Get thee behind me, Satan James J J Tissot (1836-1902) |
The passage from Mark that is the principal Gospel for this
Sunday gives us a glimpse of someone quite different from the ‘gentle Jesus
meek and mild’ of Victorian pictures. The simple, impulsive, faithful Peter is
fiercely rebuked as a voice of satanic temptation. The severity of the tone,
though, serves to show that in the proclamation of the Gospel there is
something of the greatest importance at stake.

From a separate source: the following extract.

["C", 0.5, 0.6667, 0.5344], ["C", 0.5, 0.1667, 0.5344], ["C", 0.6667, 0.5, 0.5344], ["C", 0.8333, 0.8333, 0.5344], ["C", 0.6667, 1.0, 0.5344], ["C", 0.8333, 0.3333, 0.5344], ["C", 0.0, 0.6667, 0.5344], ["C", 0.0, 0.1667, 0.5344], ["Si", 0.1667, 0.5, 0.4927], ["Si", 0.3333, 0.8333, 0.4927], ["Si", 0.1667, 1.0, 0.4927], ["Si", 0.3333, 0.3333, 0.4927], ["Si", 0.5, 0.6667, 0.4927], ["Si", 0.5, 0.1667, 0.4927], ["Si", 0.6667, 0.5, 0.4927], ["Si", 0.8333, 0.8333, 0.4927], ["Si", 0.6667, 1.0, 0.4927], ["Si", 0.8333, 0.3333, 0.4927], ["Si", 0.0, 0.6667, 0.4927], ["Si", 0.0, 0.1667, 0.4927], ["C", 0.1667, 0.6667, 0.4788], ["C", 0.3333, 0.0, 0.4788], ["C", 0.1667, 0.1667, 0.4788], ["C", 0.3333, 0.5, 0.4788], ["C", 0.5, 0.8333, 0.4788], ["C", 0.5, 0.3333, 0.4788], ["C", 0.6667, 0.6667, 0.4788], ["C", 0.8333, 0.0, 0.4788], ["C", 0.6667, 0.1667, 0.4788], ["C", 0.8333, 0.5, 0.4788], ["C", 0.0, 0.8333, 0.4788], ["C", 0.0, 0.3333, 0.4788], ["Si", 0.1667, 0.6667, 0.4372], ["Si", 0.3333, 0.0, 0.4372], ["Si", 0.1667, 0.1667, 0.4372], ["Si", 0.3333, 0.5, 0.4372], ["Si", 0.5, 0.8333, 0.4372], ["Si", 0.5, 0.3333, 0.4372], ["Si", 0.6667, 0.6667, 0.4372], ["Si", 0.8333, 0.0, 0.4372], ["Si", 0.6667, 0.1667, 0.4372], ["Si", 0.8333, 0.5, 0.4372], ["Si", 0.0, 0.8333, 0.4372], ["Si", 0.0, 0.3333, 0.4372], ["C", 1.0, 0.5, 0.4235], ["C", 0.1667, 0.8333, 0.4235], ["C", 0.0, 0.0, 0.4235], ["C", 0.1667, 0.3333, 0.4235], ["C", 0.3333, 0.6667, 0.4235], ["C", 0.3333, 0.1667, 0.4235], ["C", 0.5, 0.5, 0.4235], ["C", 0.6667, 0.8333, 0.4235], ["C", 0.5, 1.0, 0.4235], ["C", 0.6667, 0.3333, 0.4235], ["C", 0.8333, 0.6667, 0.4235], ["C", 0.8333, 0.1667, 0.4235], ["Si", 1.0, 0.5, 0.3818], ["Si", 0.1667, 0.8333, 0.3818], ["Si", 0.0, 0.0, 0.3818], ["Si", 0.1667, 0.3333, 0.3818], ["Si", 0.3333, 0.6667, 0.3818], ["Si", 0.3333, 0.1667, 0.3818], ["Si", 0.5, 0.5, 0.3818], ["Si", 0.6667, 0.8333, 0.3818], ["Si", 0.5, 1.0, 0.3818], ["Si", 0.6667, 0.3333, 0.3818], ["Si", 0.8333, 0.6667, 0.3818], ["Si", 0.8333, 0.1667, 0.3818], ["C", 0.1667, 0.6667, 0.3679], ["C", 0.3333, 0.0, 0.3679], ["C", 0.1667, 0.1667, 0.3679], ["C", 0.3333, 0.5, 0.3679], ["C", 0.5, 0.8333, 0.3679], ["C", 0.5, 0.3333, 0.3679], ["C", 0.6667, 0.6667, 0.3679], ["C", 0.8333, 0.0, 0.3679], ["C", 0.6667, 0.1667, 0.3679], ["C", 0.8333, 0.5, 0.3679], ["C", 0.0, 0.8333, 0.3679], ["C", 0.0, 0.3333, 0.3679], ["H", 0.1667, 0.6667, 0.3443], ["H", 0.3333, 0.0, 0.3443], ["H", 0.1667, 0.1667, 0.3443], ["H", 0.3333, 0.5, 0.3443], ["H", 0.5, 0.8333, 0.3443], ["H", 0.5, 0.3333, 0.3443], ["H", 0.6667, 0.6667, 0.3443], ["H", 0.8333, 0.0, 0.3443], ["H", 0.6667, 0.1667, 0.3443], ["H", 0.8333, 0.5, 0.3443], ["H", 0.0, 0.8333, 0.3443], ["H", 0.0, 0.3333, 0.3443], ["Si", 0.0, 0.4972, 0.0011], ["Si", 0.167, 0.8279, 0.9998], ["Si", 0.9979, 0.9985, 0.0003], ["Si", 0.1642, 0.3289, 0.0027], ["Si", 0.3333, 0.658, 0.9978], ["Si", 0.3329, 0.1634, 0.9995], ["Si", 0.5013, 0.4976, 0.0016], ["Si", 0.6676, 0.8341, 0.9975], ["Si", 0.5017, 0.9985, 0.9997], ["Si", 0.6676, 0.3323, 0.0012], ["Si", 0.8333, 0.6667, 0.9983], ["Si", 0.8328, 0.1666, 0.9989], ["C", 0.1683, 0.6634, 0.0134], ["C", 0.3336, 0.9973, 0.0131], ["C", 0.1662, 0.1626, 0.0143], ["C", 0.3337, 0.4959, 0.0147], ["C", 0.4998, 0.8304, 0.0123], ["C", 0.4998, 0.3302, 0.0142], ["C", 0.6674, 0.6673, 0.0126], ["C", 0.832, 0.999, 0.0131], ["C", 0.6666, 0.1649, 0.0138], ["C", 0.8339, 0.5006, 0.0137], ["C", 0.0006, 0.8317, 0.0129], ["C", 0.9986, 0.3307, 0.0144], ["Si", 0.1674, 0.6662, 0.0551], ["Si", 0.3334, 0.9997, 0.0551], ["Si", 0.1667, 0.1656, 0.0557], ["Si", 0.3335, 0.4999, 0.0558], ["Si", 0.4999, 0.8326, 0.0546], ["Si", 0.4995, 0.3323, 0.0557], ["Si", 0.667, 0.6673, 0.0549], ["Si", 0.8325, 0.9996, 0.055], ["Si", 0.6667, 0.166, 0.0554], ["Si", 0.8335, 0.5006, 0.0554], ["Si", 0.9998, 0.8326, 0.055], ["Si", 0.9993, 0.3325, 0.0557], ["C", 0.1667, 0.5, 0.0692], ["C", 0.3333, 0.8333, 0.0692], ["C", 0.1667, 1.0, 0.0692], ["C", 0.3333, 0.3333, 0.0692], ["C", 0.5, 0.6667, 0.0692], ["C", 0.5, 0.1667, 0.0692], ["C", 0.6667, 0.5, 0.0692], ["C", 0.8333, 0.8333, 0.0692], ["C", 0.6667, 1.0, 0.0692], ["C", 0.8333, 0.3333, 0.0692], ["C", 0.0, 0.6667, 0.0692], ["C", 0.0, 0.1667, 0.0692], ["Si", 0.1667, 0.5, 0.1109], ["Si", 0.3333, 0.8333, 0.1109], ["Si", 0.1667, 1.0, 0.1109], ["Si", 0.3333, 0.3333, 0.1109], ["Si", 0.5, 0.6667, 0.1109], ["Si", 0.5, 0.1667, 0.1109], ["Si", 0.6667, 0.5, 0.1109], ["Si", 0.8333, 0.8333, 0.1109], ["Si", 0.6667, 1.0, 0.1109], ["Si", 0.8333, 0.3333, 0.1109], ["Si", 0.0, 0.6667, 0.1109], ["Si", 0.0, 0.1667, 0.1109], ["C", 0.1667, 0.6667, 0.1248], ["C", 0.3333, 0.0, 0.1248], ["C", 0.1667, 0.1667, 0.1248], ["C", 0.3333, 0.5, 0.1248], ["C", 0.5, 0.8333, 0.1248], ["C", 0.5, 0.3333, 0.1248], ["C", 0.6667, 0.6667, 0.1248], ["C", 0.8333, 0.0, 0.1248], ["C", 0.6667, 0.1667, 0.1248], ["C", 0.8333, 0.5, 0.1248], ["C", 0.0, 0.8333, 0.1248], ["C", 0.0, 0.3333, 0.1248], ["Si", 0.1667, 0.6667, 0.1664], ["Si", 0.3333, 0.0, 0.1664], ["Si", 0.1667, 0.1667, 0.1664], ["Si", 0.3333, 0.5, 0.1664], ["Si", 0.5, 0.8333, 0.1664], ["Si", 0.5, 0.3333, 0.1664], ["Si", 0.6667, 0.6667, 0.1664], ["Si", 0.8333, 0.0, 0.1664], ["Si", 0.6667, 0.1667, 0.1664], ["Si", 0.8333, 0.5, 0.1664], ["Si", 0.0, 0.8333, 0.1664], ["Si", 0.0, 0.3333, 0.1664], ["C", 1.0, 0.5, 0.1801], ["C", 0.1667, 0.8333, 0.1801], ["C", 0.0, 0.0, 0.1801], ["C", 0.1667, 0.3333, 0.1801], ["C", 0.3333, 0.6667, 0.1801], ["C", 0.3333, 0.1667, 0.1801], ["C", 0.5, 0.5, 0.1801], ["C", 0.6667, 0.8333, 0.1801], ["C", 0.5, 1.0, 0.1801], ["C", 0.6667, 0.3333, 0.1801], ["C", 0.8333, 0.6667, 0.1801], ["C", 0.8333, 0.1667, 0.1801], ["Si", 1.0, 0.5, 0.2218], ["Si", 0.1667, 0.8333, 0.2218], ["Si", 0.0, 0.0, 0.2218], ["Si", 0.1667, 0.3333, 0.2218], ["Si", 0.3333, 0.6667, 0.2218], ["Si", 0.3333, 0.1667, 0.2218], ["Si", 0.5, 0.5, 0.2218], ["Si", 0.6667, 0.8333, 0.2218], ["Si", 0.5, 1.0, 0.2218], ["Si", 0.6667, 0.3333, 0.2218], ["Si", 0.8333, 0.6667, 0.2218], ["Si", 0.8333, 0.1667, 0.2218], ["C", 0.1667, 0.6667, 0.2357], ["C", 0.3333, 0.0, 0.2357], ["C", 0.1667, 0.1667, 0.2357], ["C", 0.3333, 0.5, 0.2357], ["C", 0.5, 0.8333, 0.2357], ["C", 0.5, 0.3333, 0.2357], ["C", 0.6667, 0.6667, 0.2357], ["C", 0.8333, 0.0, 0.2357], ["C", 0.6667, 0.1667, 0.2357], ["C", 0.8333, 0.5, 0.2357], ["C", 0.0, 0.8333, 0.2357], ["C", 0.0, 0.3333, 0.2357], ["H", 0.1667, 0.6667, 0.2593], ["H", 0.3333, 0.0, 0.2593], ["H", 0.1667, 0.1667, 0.2593], ["H", 0.3333, 0.5, 0.2593], ["H", 0.5, 0.8333, 0.2593], ["H", 0.5, 0.3333, 0.2593], ["H", 0.6667, 0.6667, 0.2593], ["H", 0.8333, 0.0, 0.2593], ["H", 0.6667, 0.1667, 0.2593], ["H", 0.8333, 0.5, 0.2593], ["H", 0.0, 0.8333, 0.2593], ["H", 0.0, 0.3333, 0.2593], ["Y", 0.6099, 0.4226, 0.865], ["Y", 0.3322, 0.5011, 0.669], ["O", 0.243, 0.2596, 0.7763], ["O", 0.1687, 0.8472, 0.639], ["O", 0.6819, 0.9644, 0.7023], ["Y", 0.7314, 0.1186, 0.7422], ["O", 0.5838, 0.586, 0.8849], ["O", 0.1736, 0.8268, 0.9632], ["O", 0.0023, 0.5741, 0.8337], ["Y", 0.1882, 0.1504, 0.6705], ["O", 0.7349, 0.8993, 0.8941], ["O", 0.8872, 0.1265, 0.8371], ["O", 0.3568, 0.0215, 0.8065], ["Y", 0.5493, 0.7609, 0.8628], ["Y", 0.5093, 0.8548, 0.668], ["O", 0.8297, 0.6723, 0.6409], ["O", 0.1197, 0.9404, 0.7664], ["O", 0.1658, 0.518, 0.6989], ["O", 0.0483, 0.4248, 0.7876], ["O", 0.3201, 0.3931, 0.9163], ["O", 0.0519, 0.0425, 0.8996], ["O", 0.251, 0.0924, 0.7141], ["O", 0.6529, 0.3437, 0.6423], ["Y", 0.8228, 0.4226, 0.7988], ["O", 0.7403, 0.7755, 0.8344], ["O", 0.8331, 0.1707, 0.9631], ["O", 0.996, 0.4886, 0.9649], ["O", 0.0085, 0.5082, 0.6417], ["Y", 0.6482, 0.6393, 0.7971], ["Y", 0.8996, 0.9448, 0.8604], ["Y", 0.0976, 0.8124, 0.8024], ["Y", 0.3504, 0.8217, 0.9352], ["O", 0.5023, 0.0037, 0.9628], ["Y", 0.5194, 0.1771, 0.9343], ["O", 0.508, 0.5711, 0.7573], ["Y", 0.2179, 0.581, 0.8181], ["O", 0.0741, 0.8977, 0.8456], ["O", 0.6613, 0.8284, 0.6388], ["Al", 0.8856, 0.6856, 0.7367], ["N", 0.3324, 0.1715, 0.9603], ["Al", 0.3277, 0.3355, 0.9517], ["O", 0.1682, 0.3225, 0.9662], ["Al", 0.6885, 0.3693, 0.7316], ["O", 0.6215, 0.4411, 0.8149], ["O", 0.1539, 0.383, 0.8452], ["Y", 0.6119, 0.7691, 0.7304], ["O", 0.1629, 0.329, 0.6412], ["Y", 0.1093, 0.7413, 0.8721], ["N", 0.0557, 0.7102, 0.7206], ["Y", 0.953, 0.3777, 0.8695], ["Y", 0.4641, 0.8918, 0.7979], ["O", 0.6501, 0.2286, 0.7072], ["N", 0.0168, 0.1627, 0.6966], ["O", 0.4126, 0.3555, 0.6884], ["O", 0.674, 0.839, 0.9608], ["Y", 0.1388, 0.4654, 0.9337], ["Y", 0.2662, 0.9124, 0.7348], ["Y", 0.1506, 0.9809, 0.9356], ["Y", 0.8643, 0.0417, 0.9317], ["O", 0.5016, 0.01, 0.6384], ["O", 0.8646, 0.6422, 0.7769], ["Al", 0.7261, 0.1324, 0.8299], ["Y", 0.8415, 0.9795, 0.6677], ["O", 0.3511, 0.8911, 0.6921], ["O", 0.3457, 0.167, 0.6383], ["Y", 0.0867, 0.5417, 0.7425], ["O", 0.2316, 0.7301, 0.7772], ["O", 0.996, 0.0012, 0.9638], ["N", 0.024, 0.5587, 0.9025], ["Y", 0.3918, 0.028, 0.857], ["O", 0.4598, 0.6853, 0.8152], ["N", 0.3208, 0.9774, 0.9036], ["O", 0.6689, 0.3339, 0.9651], ["N", 0.8252, 0.1492, 0.6433], ["O", 0.7478, 0.2962, 0.8446], ["O", 0.0104, 0.2695, 0.9027], ["Y", 0.3886, 0.3588, 0.7359], ["O", 0.0166, 0.0052, 0.6394], ["Y", 0.1377, 0.7022, 0.6723], ["O", 0.8411, 0.8238, 0.731], ["Y", 0.6563, 0.534, 0.6684], ["O", 0.5285, 0.6647, 0.6899], ["O", 0.4914, 0.4833, 0.9648], ["Y", 0.5373, 0.6528, 0.9302], ["O", 0.5391, 0.9081, 0.7541], ["O", 0.4089, 0.7144, 0.9011], ["O", 0.5724, 0.982, 0.8438], ["O", 0.2821, 0.7894, 0.8416], ["Y", 0.2022, 0.2632, 0.8802], ["Y", 0.0335, 0.0435, 0.7376], ["O", 0.907, 0.1051, 0.7645], ["Y", 0.0446, 0.2314, 0.7992], ["O", 0.4931, 0.5071, 0.6375], ["Y", 0.4146, 0.2404, 0.7999], ["O", 0.6681, 0.3448, 0.9036], ["O", 0.6941, 0.1572, 0.793], ["O", 0.7319, 0.5375, 0.7168], ["N", 0.333, 0.6388, 0.9604], ["O", 0.8314, 0.6651, 0.9621], ["Y", 0.9681, 0.321, 0.6707], ["O", 0.3882, 0.242, 0.8524], ["Y", 0.8392, 0.5024, 0.9365], ["Y", 0.4942, 0.1546, 0.67], ["O", 0.8433, 0.3835, 0.749], ["O", 0.5383, 0.3037, 0.7564], ["O", 0.3277, 0.6733, 0.6413]]}, "definitions": "The barrier for holes is the channel's valence edge less the insulator's, and that for electrons is the insulator's conduction edge less the channel's. By our own rule, the glass's valence edge passes over one filled level for every 20 anions, which in oxides usually puts it 0.2 to 0.7 eV under the highest, and with nitrogen can put it further. Its conduction edge passes over up to as many empty levels that are spread over fewer than ten atoms.", "run_times": ["r²SCAN and HSE06 on the channel's crystal (8 atoms): 8 s on 16 vCPUs (Intel Xeon).", "melt, quench and vibrations of the glass with PET-MAD, 6 runs (102 atoms): 2,428 to 3,088 s each on 4 vCPUs (AMD EPYC).", "r²SCAN relaxation of the glass in the DFT code, 6 runs (102 atoms): 143 to 915 s each on 16 vCPUs (AMD EPYC, Intel Xeon).", "levels of the glass in the DFT code, once with HSE06 and twice with dielectric-dependent PBE0, 6 runs (102 atoms): 200 to 409 s each on 16 vCPUs (AMD EPYC, Intel Xeon).", "melt and quench of the insulator on the channel with PET-MAD, 10 runs (274 atoms): 835 to 1,970 s each on 16 vCPUs (AMD EPYC, Intel Xeon).", "r²SCAN relaxation of the stack in the DFT code, 10 runs (370 atoms): 200 to 392 s each on 16 vCPUs (AMD EPYC, Intel Xeon)."]}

A human life, if we believe in God, is not a lucky chance,
but a gracious gift. As with any gift, the recipient can hoard it possessively
-- or spend in a spirit that mirrors the grace that gave it. There are times
when this fundamental choice about how to live becomes critical. Clinging possessively
to the life I have been given, including its talents and accomplishments, is a
powerful temptation, but it rests on the false supposition that it is what we get out
of life that matters most. Yet, how could it profit me to gain the whole world, the
Gospel asks, if to do so I have to forfeit the spirit of life itself? There is
a paradox here; ‘those who want to save their life will lose it, and those who
lose their life for the sake of the Gospel, will save it’.
We might put the paradox another way. The human soul finds
fulfillment only when it abandons its deepest inclinations. Humanity's perfection requires us to leave our humanity behind. That is the truth
behind Jesus' stern rebuke to Peter: ‘you are setting your mind not on divine
things but on human things’.
The Old Testament passage about Abraham, and Paul’s
reflection on it in the Epistle, embody the same message. God declares Abraham’s
life righteous (a life lived rightly) not because of the moral laws and prudent
calculations by which it was governed, but because it sprang from a trusting
faith in the promise of God. The Psalm expresses the point with brilliant
succinctness. The life of faith is one which first accepts that ‘dominion belongs to
the LORD, and . . . before him shall bow all who go down to the dust’, and then
declares, ‘and I shall live for him’.